» AIM OF THE EXERCISE: Filter the records below down to lines containing "charge".

» RECORDED DATA:
Simulation summary

GaInZnO4 [R3m, #160], phosphorus-for-gallium substitution, modeled as ordered, charge state q = +2
functional: hybrid DFT (HSE06)
remark: its small supercell probably lowers the symmetry
distance from P to O (the 3 nearest O): 1.60 Å
stretching force constant between P and O (the 3 nearest O): 18.0 eV/Å²
distance from P to O (the 4th nearest O): 1.74 Å
stretching force constant between P and O (the 4th nearest O): 1.8 eV/Å²
distance from P to O (the 5th nearest O): 1.80 Å
stretching force constant between P and O (the 5th nearest O): -0.5 eV/Å²

alpha-Al2O3 [R-3c], P on Al's site, charge +2
functional: DFT (r2SCAN)
distance from P to O (the 3 nearest O): 1.68 Å
stretching force constant between P and O (the 3 nearest O): 8.2 eV/Å²
distance from P to O (the 4th to 6th nearest O): 1.81 Å
stretching force constant between P and O (the 4th to 6th nearest O): 0.3 eV/Å²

MnNiPdPt (Pmmm) by PET-OMat-S (machine-learned potential) -> K0 155 GPa
pyrochlore cadmium pyrotantalate by MACE-MPA-0 (machine-learned potential) -> atomic volume 13 Å³ per atom [experiment: volume 12.71 Å³/atom (diffraction)]
As2Co2La (I4/mmm) by DFT-PBEsol (remark: doubtful: it includes the strain energy of another functional's geometry) -> formation energy -0.8 eV atom⁻¹
TaCr2CN2 (Amm2) by MACE-MPA-0 (machine-learned potential) (remark: without LO-TO splitting) -> highest optical phonon frequency at Γ 498 1/cm
ordered In0.6Ga0.4P (R3m), -0.75% uniaxial strain along [11-20] by GFN1-xTB (tight binding) -> E_strain 0.354 meV atom⁻¹, σ (uniaxial, tension positive) -0.624 GPa
ordered Sn0.3Si0.7 (I-4m2) by optB88-vdW -> DOS near EF (about ±0.2 eV) 0.109 states/eV per atom
MoS2Se2Ti (P3m1), +3% biaxial strain in the (0001) plane by GFN1-xTB (tight binding) (remark: doubtful: it relaxed to a cell whose proportions differ from the given one's by over 8%) -> E_strain 15.69 meV atom⁻¹, avg. in-plane stress (+ = tension) 4.151 GPa
In3AlP3As (Aem2), +0.5% uniaxial strain along [010] by DFT-PBEsol -> unit-cell edge length a 8.240 Å, unit-cell edge length b 8.261 Å, c-axis lattice parameter 11.58 Å, density ρ 4.545 g/cc, mean NN distance 2.450 Å, shortest center-to-vertex distance in the In coordination polyhedron 2.541 Å
NbO6PbSrZr (I-4) by DFT-PBEsol -> atomic volume 13 Å³ per atom
ordered VTa0.5Nb0.5O4 (Pm), no spin by r2SCAN+rVV10 -> DOS near EF (about ±0.4 eV) 0.698 states/eV per atom
CoMnP (P-62m) by rev-vdW-DF2 -> DOS near EF (about ±0.2 eV) 0.592 states/eV per atom, electron spin polarization in an energy window around EF -33.88 %, largest local spin magnetic moment μ_spin 2.683 Bohr magnetons
NbO4Ti (P-42_1m) by HSE03 -> total magnetic moment per atom 0.2 Bohr magnetons per atom
CuAu-ordered Ga0.5In0.5P (P-4m2) by DFT-PBE -> VRH shear modulus G 39.04 GPa, Hill-averaged Young's modulus 97.98 GPa, C11 125.2 GPa, C12 24.40 GPa, C13 48.89 GPa
ordered Cd0.5Zn0.5O (P3m1), +1.5% biaxial strain in the (0001) plane by DFT-PBE -> strain perpendicular to the (0001) plane -1.422 %
O6PbSnTi2 (P4/mmm), at 3 GPa by DFT-PBE -> direction-averaged hole mass mh (harmonic mean) 0.409 m₀
Co3Rh (Cmmm) by DFT-PBE -> DOS near EF (about ±0.2 eV) 1.323 states/eV per atom, average Fermi velocity 2.838 10⁵ m/s, electron spin polarization in an energy window around EF -57.83 %, largest local spin magnetic moment μ_spin 1.846 Bohr magnetons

» TASK ANSWER:
GaInZnO4 [R3m, #160], phosphorus-for-gallium substitution, modeled as ordered, charge state q = +2
alpha-Al2O3 [R-3c], P on Al's site, charge +2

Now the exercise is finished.